Addresses truth-tracking both in the sense of sample complexity and asymptotics.

Basic framework

  • Lot of work is in the Dawid-Skene model [DS79]

  • Often for the specific case of binary labels, although multi-label work exists too

  • Model:

    • A number of workers

    • A number of items, each of which has a true label among a set of possibilities (often same set of labels for all items)

    • Confusion probabilities for each worker: \(\pi_{kl}^{(i)}\) is the probability that worker \(i\) provides label \(l\) when \(k\) is the true label

    • Sometimes workers do not provide labels for all items:

      • Worker-item interaction modelled as a bipartite graph

      • Produced randomly [GKM11], completely arbitrary [DDKR13] or is constructed as part of the proposed algorithm [KOS13]

Papers

  • Who moderates the moderators? (2011)

    • Binary aggregation

    • Algorithm for finding true labels using spectral decomposition of a matrix associated with the input

    • Probabilistic bounds on fraction of errors made, parametrised by number of users, items, and average informativeness of workers

    • Informativeness is \((2p_i - 1)^2\): algorithm works well even for workers with accuracy close to 0 (since it can flip their labels)

    • The catch: need to know the identity of one trustworthy worker (reliability greater than \(1/2\))

    • Online version of the algorithm estimates worker reliability levels, but they do not analyse how close they are to true levels

    • Basic look at robustness to adversarial workers

  • Aggregating Crowdsourced Binary Ratings (2013)

    • Binary aggregation

    • Arbitrary worker-item answering graph

    • Spectral methods to produce estimates of both the true labels and true worker reliability levels

    • Probabilistic bounds on error for both of these estimates, in terms of average reliability (amongst other things)

  • Spectral methods meet EM: A provably optimal algorithm for crowdsourcing (2014)

    • Any finite number of labels

    • Uses spectral methods + EM algorithm to estimate confusion matrices (basically worker reliability levels…)

    • Results about theoretical accuracy of their algorithm

Papers to read

  • Learning from crowdsourced labeled data: a survey. Loads of references and outlines different strands of the literature.

  • CDAS: A Crowdsourcing Data Analytics System. Seems to be more focussed on actual implementation of a crowdsourcing platform, but read this just to extract the bit about quality control.

  • Adaptive Task Assignment for Crowdsourced Classification (already in pl). Have had a skim of first few pages and highlighted some further references. It also seems to contain some good background info on the area. Just noticed that lemma 1 is basically a more general result (and using their different but equivalent formalism, simpler to show) than the thing I was working on all weekend…

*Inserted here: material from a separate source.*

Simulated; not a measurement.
{"formula": "Ga5P3Se3", "space_group": "Pmm2", "property": "point defect", "of": {"defect": "interstitial P"}, "method": {"name": "r²SCAN supercell at one k-point, searched from several starting structures in PBEsol, corrected for its size, and set against HSE06's band edges", "program": "VASP 6.6.1, with our DFT code for the band edges and the permittivity, and pydefect 0.10.1 for the correction"}, "notes": ["Charges from +1 to −3 were calculated, in a supercell of 55 atoms whose images lie 9.5 Å apart. There, at one mean-value k-point, away from Γ, VASP relaxed 23 defect structures with PBEsol, and then, with r²SCAN, the best at each charge that the defect held. A relaxation stops, often at its first step in the second functional, once it is predicted to gain under 4 meV more in the first or 8 meV in the second, and that gain is counted. One that runs out of steps may have up to 50 meV left. The size correction (after Kumagai and Oba) uses a static permittivity of 10.4 to 11.9 by axis.", "Each charge's spin was chosen at a k-point that splits degenerate levels, and in PBEsol unless another came close there, so a higher one may be the true one. Only its likeliest places were calculated, so a lower one may have been missed. Only the nearest neighbours are listed, so longer bonds may be left out."], "caution": "Some of these results are doubtful; see the notes after them.", "structure": {"cell": {"a": 3.86, "b": 11.578, "c": 5.509}, "sites": [["Ga", "1a", 0, 0, 0], ["Ga", "2g", 0, 0.3365, 0.0084], ["Ga", "2h", 0.5, 0.1632, 0.4969], ["P", "1c", 0.5, 0, 0.7516], ["P", "2g", 0, 0.1667, 0.2493], ["Se", "1b", 0, 0.5, 0.2591], ["Se", "2h", 0.5, 0.3412, 0.7306]], "relaxed_in": "r²SCAN", "starting_structure": "a calculated one, made by putting other elements into a structure from the Materials Project or the Crystallography Open Database and relaxing it with the learned potential PET-OMat"}, "values": {"host_band_gap_eV": 1.59, "stable_charges": [1, -1], "further_charges_may_be_stable": true, "transition_levels": [{"charges": "+1/-1", "above_valence_band_eV": 0.79, "below_conduction_band_eV": 0.8}], "formation_energy_with_fermi_level_at_valence_band_top_eV": {"+1": 2.01, "0": 2.88, "-1": 3.6}, "formation_energy_with_fermi_level_in_mid_gap_eV": 2.8, "growth_for_these_energies": {"favours_the_defect": "most", "chemical_potentials_from_elements_at_0_K_eV": {"P": 0.0}, "in_equilibrium_with": ["the phases into which the crystal would decompose, in its place", "elemental P"]}, "opposite_growth": {"chemical_potentials_from_elements_at_0_K_eV": {"P": -0.39}, "in_equilibrium_with": ["the phases into which the crystal would decompose, in its place", "solid GaP from the Materials Project", "solid Ga₂Se₃ from the Materials Project", "solid Ga₇Se₁₀ (structure by analogy)"], "adds_to_formation_energy_eV": 0.39}, "capture_of_a_carrier": {"charge_before": 0, "captures": "hole", "zero_phonon_line_eV": 0.86, "relaxation_energy_eV": 0.93, "mean_phonon_energy_meV": null, "huang_rhys_factor": null, "classical_barrier_to_nonradiative_capture_eV": null, "emission_peak_if_radiative_eV": null, "emission_width_at_300_K_eV": null}}, "ground_state": {"method": "r²SCAN", "program": "our DFT code", "energy_above_hull_meV_per_atom": 6, "magnetic_order": "none"}, "notes_on_the_results": {"notes": ["Aligned by the mean electrostatic potential, HSE06's valence-band top lies 0.30 eV below r²SCAN's, and its conduction-band bottom 0.23 eV above r²SCAN's, whose gap is 1.06 eV with the supercell's settings. Unless it is said below, a deep level stays put while those edges move, so its depth changes by that edge's shift.", "The level (+1/−1) takes more than one electron at once, but there the charge 0 lies 0.07 eV higher, so near that a negative U isn't shown.", "At a charge of −1, it has 3 Ga at 2.27 to 2.43 Å and 1 Se at 2.28 Å, and one Se atom has moved 1.4 Å away from it. At a charge of +1, it has 2 Se at 2.19 to 2.37 Å and 1 Ga at 2.31 Å, and one Se atom has moved 0.7 Å away from it.", "These energies put the crystal 6 meV per atom above its competing phases of other formulas, which is within the functional's error, so it is taken as level with them, which narrows the chemical potentials' range or fixes them.", "At a charge of 0 the defect can capture a hole from the valence-band top, which frees 0.86 eV. The atoms then rearrange, by 35.1 amu^½ Å in mass-weighted distance, and give 0.93 eV to phonons, which is more than that, so it gives off no light. An atom moves by 1.5 Å or more, so that distance is too long if a like site lies nearer. By the forces that set off that motion, the phonons' mean energy is 9 meV, and so the Huang–Rhys factor is 103. The two states' parabolas cross 0.00 eV up, which is the classical barrier to capture without light. Any error in HSE06's gap passes into these energies. This capture is at the level (+1/0), 0.86 eV above the valence-band top and 0.73 eV below the conduction-band bottom. That isn't among the levels above, since the state at a charge of 0 misses being stable by 0.07 eV where it comes nearest. In that state, with one unpaired electron and 63% of the atoms' spin on two Se, it has 1 Se at 2.25 Å and 3 Ga at 2.32 to 2.38 Å, and one Se atom has moved 1.8 Å away from it. One pair of parabolas doesn't describe so long a move, so the phonons' energy, the Huang–Rhys factor and the barrier can't be trusted. In our tests in GaN, this method's emission peaks were 0.15 to 0.9 eV too low.", "Not every starting structure settled in the search for a distortion that traps a hole at a charge of −1, so a lower state at a charge of 0 may have been missed.", "These further numbers aren't settled. At a charge of 0 the search for a trapped hole found one that is bound by 0.69 eV, but without the hole that structure relaxes in PBEsol to 0.17 eV below the counted one at −1. The distortion that traps the hole costs 0.27 eV, so that its light would peak at 0.63 eV.", "With the Fermi level at the valence-band top, the formation energy is 8.38 eV at a charge of −3. By these runs that charge is never stable, and in a larger cell the defect may not keep it.", "The remaining notes are on the crystal's structure and ground state.", "At its size, the gap in r²SCAN is typically 20 to 40% too narrow, by our tests, and can be under half the real one."], "on_the_method": {"known_error": "This sort of defect wasn't checked systematically, but donors' levels deeper than 0.1 eV were 0.4 eV from measured ones on average, and anion vacancies' 0.6 eV; formation energies were 0.5 eV off for Schottky and Frenkel pairs, nearly all in halides, and a like calculation of neutral oxygen vacancies was 0.8 eV off."}}, "run_times": {"this_property": ["Our DFT code, r²SCAN single point (11 atoms, 32 k-points): 10 s on 4 vCPUs (AMD EPYC).", "Our DFT code, HSE06 single point with band energies (11 atoms, 64 k-points, bands at 4 k-points): 1.8 min on 16 vCPUs (AMD EPYC).", "Our DFT code, r²SCAN single point with band energies (11 atoms, 72 k-points, bands at 4 k-points): 13 s on 4 vCPUs (AMD EPYC).", "Our DFT code, r²SCAN DFPT Γ-point phonons, permittivity and Born charges with their ground state (11 atoms, 100 k-points, 384-point k-mesh for the density and further k-points of its own for the field's response): 87 s on 16 vCPUs (AMD EPYC).", "pydefect, finite-size charge corrections, 31 runs: 2 to 3 s each on 4 vCPUs (AMD EPYC), summing to 67 s.", "Its runs, timed or not, include those on the perfect crystal, and any on an element, but not those behind its hull of competing phases."]}}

  • Efficient crowdsourcing for multi-class labeling, Karger et. al.

  • Aggregating Ordinal Labels from Crowds by Minimax Conditional Entropy

  • Reputation-based Worker Filtering in Crowdsourcing. From the abstract seems that it looks more generally at arbitrary (deterministic) adversarial strategies. So it might be free from the independent-judgements-with-same-accuracy-on-each-item weakness.

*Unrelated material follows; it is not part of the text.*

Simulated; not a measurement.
{"formula": "Zr3GeO8", "space_group": "I-42m", "property": "spin–orbit splittings at the band edges", "method": {"name": "r²SCAN with spin–orbit coupling", "program": "dft", "known_error": "In our tests on 11 semiconductors with no atom heavier than tellurium, r²SCAN's split-off energies were typically 5% under the measured ones (in Carrier and Wei, arXiv:cond-mat/0403409), while its gaps are usually too narrow, and its spin splittings have had only one test against measurement (Sakano et al., arXiv:1205.3005)."}, "notes": ["The bands, and so the gap, were made self-consistent with spin–orbit coupling, with no atom moved.", "Coordinates of k are in the reciprocal axes of the conventional cell.", "The remaining notes are on the crystal's structure and ground state.", "The gap in r²SCAN is typically 20 to 30% too narrow, by our tests."], "values": {"r²SCAN_gap_without_the_coupling_eV": 4.6, "r²SCAN_gap_with_the_coupling_eV": 4.6, "valence_top_at": "zone-boundary point k = (0, 0, 1)", "conduction_bottom_at": "zone-boundary point k = (0.5, 0.5, 0)", "valence_spin_splitting_meV": 0, "valence_spin_splitting_coefficient_α_eV_Å": "under 0.05", "conduction_spin_splitting_meV": 0, "conduction_spin_splitting_coefficient_α_eV_Å": "under 0.05"}, "structure": {"cell": {"a": 5.015, "c": 10.493}, "sites": [["Zr", "2a", 0, 0, 0], ["Zr", "4d", 0, 0.5, 0.25], ["Ge", "2b", 0, 0, 0.5], ["O", "8i", 0.1961, 0.1961, 0.1598], ["O", "8i", 0.2132, 0.2132, 0.4113]], "relaxed_in": "r²SCAN", "starting_structure": "a measured one from the Crystallography Open Database"}, "ground_state": {"method": "r²SCAN", "program": "dft", "energy_above_hull_meV_per_atom": 2, "magnetic_order": "none"}, "notes_on_the_results": {"notes": ["Without the coupling, neither edge is a threefold level that lies clear of the other bands, so no split-off energy is given.", "Spins at the valence edge: the band's two branches lie within 1 meV of each other. Near the zone-boundary point k = (0, 0, 1) they have no splitting that is linear in k, or one with a coefficient under 0.05 eV Å.", "Spins at the conduction edge: the band's two branches lie within 1 meV of each other. Near the zone-boundary point k = (0.5, 0.5, 0) they have no splitting that is linear in k, or one with a coefficient under 0.05 eV Å."]}, "run_times": {"this_property": ["r²SCAN+SOC single point with band energies (12 atoms, 75 k-points, with a search for the band edges): 67 s on 16 vCPUs (AMD EPYC)."]}}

  • A Permutation-based Model for Crowd Labeling: Optimal Estimation and Robustness

  • Exact Exponent in Optimal Rates for Crowdsourcing

  • Multicategory Crowdsourcing Accounting for Variable Task Difficulty, Worker Skill, and Worker Intention

  • Domain-Weighted Majority Voting for Crowdsourcing

  • Identifying unreliable and adversarial workers in crowdsourced labeling tasks. Models adversarial sources explicitly

  • Iterative learning for reliable crowdsourcing systems

  • Crowdsourcing with Arbitrary Adversaries